Visualisation of a supersonic free-jet expansion using laser-induced fluorescence spectroscopy: Application to the measurement of rate constants at ultralow temperatures

Laser-induced fluorescence detection of the hydroxyl radical (OH) was used to measure the rotational temperature and the absolute gas density along the centreline of a continuous supersonic free-jet expansion. Measurement of the lifetime of the electronically excited state of OH with position in the expansion enabled the observed signal to be corrected for the effects of collisional quenching. Shock structures were observed with steep gradients in both temperature and density. The visualisation enabled fluorescence lifetimes taken inside the supersonic region to be used to obtain the rate constant for the quenching of OH(A(2) Sigma(+), upsilon' = 0) by air at 26 +/- 4 K. A value of 2.56 +/- 0.40 x 10(-10) molecule(-1)cm(3)s(-1) was obtained, a factor of more than four higher than at room temperature, and consistent with attractive forces dominating the quenching of OH(A(2) Sigma(+)).

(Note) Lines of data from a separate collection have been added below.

Calculated properties

Calculations on β-antimony(III) bromide with DD-r2SCANH with spin-orbit coupling yield a lowest direct band-to-band transition energy minus band gap in DD-r2SCANH of 0.11 eV.
With DD-r2SCANH with spin-orbit coupling, we obtain for tetragonal NaLaS₂ (sodium lanthanum disulfide) (I4₁/amd) a lowest direct band-to-band transition energy minus band gap in DD-r2SCANH of 0.00 eV.
With DD-r2SCANH with spin-orbit coupling, we obtain for tetragonal Ga₂TeSe₂ (I4₁md) a lowest direct band-to-band transition energy minus band gap in DD-r2SCANH of 0.11 eV.
Calculations on Ca4PdO6 (R-3c) with DD-r2SCANH with spin-orbit coupling yield a lowest direct band-to-band transition energy minus band gap in DD-r2SCANH of 0.00 eV.
Calculations on monoclinic Zn₂TeS (Cm) with DD-r2SCANH with spin-orbit coupling yield a lowest direct band-to-band transition energy minus band gap in DD-r2SCANH of 0.00 eV.
Calculations on triclinic Sr₂Sc₂B₄O₁₁ (P-1) with DD-r2SCANH with spin-orbit coupling yield a lowest direct band-to-band transition energy minus band gap in DD-r2SCANH of 0.04 eV.
With DD-r2SCANH, we obtain for tetragonal Sm₂O₂Te (I4/mmm) (remark: 4f levels left out) a lowest direct band-to-band transition energy minus band gap in DD-r2SCANH of 0.92 eV.
With DD-r2SCANH with spin-orbit coupling, we obtain for tetragonal lead(II) tellurite a lowest direct band-to-band transition energy minus band gap in DD-r2SCANH of 0.21 eV.
Calculations on BaGa2O3S (Imm2) with DD-r2SCANH with spin-orbit coupling yield a lowest direct band-to-band transition energy minus band gap in DD-r2SCANH of 0.00 eV.
With DD-r2SCANH with spin-orbit coupling, we obtain for monoclinic SiC₆As₂H₁₈Cl₄ (P2₁/c) a lowest direct band-to-band transition energy minus band gap in DD-r2SCANH of 0.09 eV.
Calculations on Sr6YRh(BO3)6 (R-3) with DD-r2SCANH with spin-orbit coupling yield a lowest direct band-to-band transition energy minus band gap in DD-r2SCANH of 0.00 eV.
With DD-r2SCANH, we obtain for cubic Al₂Ca₃Si₃O₁₂ (Ia-3d) a lowest direct band-to-band transition energy minus band gap in DD-r2SCANH of 0.00 eV.
Calculations on cinnabar (mercuric sulfide) with DD-r2SCANH with spin-orbit coupling yield a lowest direct band-to-band transition energy minus band gap in DD-r2SCANH of 0.07 eV.
With DD-r2SCANH with spin-orbit coupling, we obtain for GaNb3O9 (Pmc21) a lowest direct band-to-band transition energy minus band gap in DD-r2SCANH of 0.02 eV.
Calculations on monoclinic V₂O₁₁Se₂ (C2/c) with DD-r2SCANH with spin-orbit coupling yield a lowest direct band-to-band transition energy minus band gap in DD-r2SCANH of 0.00 eV.
With DD-r2SCANH with spin-orbit coupling, we obtain for tetragonal GaCd₂LiS₄ (I-42m) a lowest direct band-to-band transition energy minus band gap in DD-r2SCANH of 0.00 eV.
With DD-r2SCANH with spin-orbit coupling, we obtain for hexagonal La₄CaSi₃O₁₃ (P6₃) a lowest direct band-to-band transition energy minus band gap in DD-r2SCANH of 0.00 eV.
With DD-r2SCANH with spin-orbit coupling, we obtain for orthorhombic Cd₃BO₇P (Pna2₁) a lowest direct band-to-band transition energy minus band gap in DD-r2SCANH of 0.12 eV.
Calculations on rhombohedral AuAg₃S₂ (R-3m) with DD-r2SCANH with spin-orbit coupling yield a lowest direct band-to-band transition energy minus band gap in DD-r2SCANH of 0.00 eV.
Calculations on tetragonal HgAg₂SiSe₄ (I-4) with DD-r2SCANH with spin-orbit coupling yield a lowest direct band-to-band transition energy minus band gap in DD-r2SCANH of 0.02 eV.
Calculations on monoclinic BaGeAs₂O₈ (C2/m) with DD-r2SCANH with spin-orbit coupling yield a lowest direct band-to-band transition energy minus band gap in DD-r2SCANH of 0.08 eV.
Calculations on Tl2O (R-3m) with DD-r2SCANH with spin-orbit coupling yield a lowest direct band-to-band transition energy minus band gap in DD-r2SCANH of 0.10 eV.
Calculations on tetragonal MgCu₂GeTe₄ (I-42m) with DD-r2SCANH with spin-orbit coupling yield a lowest direct band-to-band transition energy minus band gap in DD-r2SCANH of 0.01 eV.
With DD-r2SCANH with spin-orbit coupling, we obtain for trigonal Ba₃ZnTa₂O₉ (barium zinc tantalum oxide) (P-3m1) a lowest direct band-to-band transition energy minus band gap in DD-r2SCANH of 0.12 eV.
Calculations on trigonal PdBaTeO₆ (P312) with DD-r2SCANH with spin-orbit coupling yield a lowest direct band-to-band transition energy minus band gap in DD-r2SCANH of 0.00 eV.
With DD-r2SCANH with spin-orbit coupling, we obtain for Cd4ZnS5 (R3m) a lowest direct band-to-band transition energy minus band gap in DD-r2SCANH of 0.00 eV.
With DD-r2SCANH with spin-orbit coupling, we obtain for InSiS3 (R-3) a lowest direct band-to-band transition energy minus band gap in DD-r2SCANH of 0.61 eV.
With DD-r2SCANH, we obtain for monoclinic Ti₂Sc₂O₇ (C2/m) a lowest direct band-to-band transition energy minus band gap in DD-r2SCANH of 0.13 eV.
Calculations on CuCd2AlS4 (I-42m) with DD-r2SCANH with spin-orbit coupling yield a lowest direct band-to-band transition energy minus band gap in DD-r2SCANH of 0.00 eV.
With DD-r2SCANH with spin-orbit coupling, we obtain for Sr6ScGa(BO3)6 (R-3) a lowest direct band-to-band transition energy minus band gap in DD-r2SCANH of 0.10 eV.
With DD-r2SCANH with spin-orbit coupling, we obtain for hexagonal Zn₂CuCa₂P₃ (P6₃/mmc) a lowest direct band-to-band transition energy minus band gap in DD-r2SCANH of 0.35 eV.
With DD-r2SCANH with spin-orbit coupling, we obtain for orthorhombic Y₂CaS₄ (Pnma) a lowest direct band-to-band transition energy minus band gap in DD-r2SCANH of 0.00 eV.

A detailed computational fluid dynamics (CFD) simulation of the supersonic free-jet expansion was performed, providing a two-dimensional visualisation of temperature and density variations throughout the expansion. The CFD calculations reproduced the salient features of the experimental temperature and density profiles along the centreline. Comparison between experiment and computation has allowed validation of CFD codes.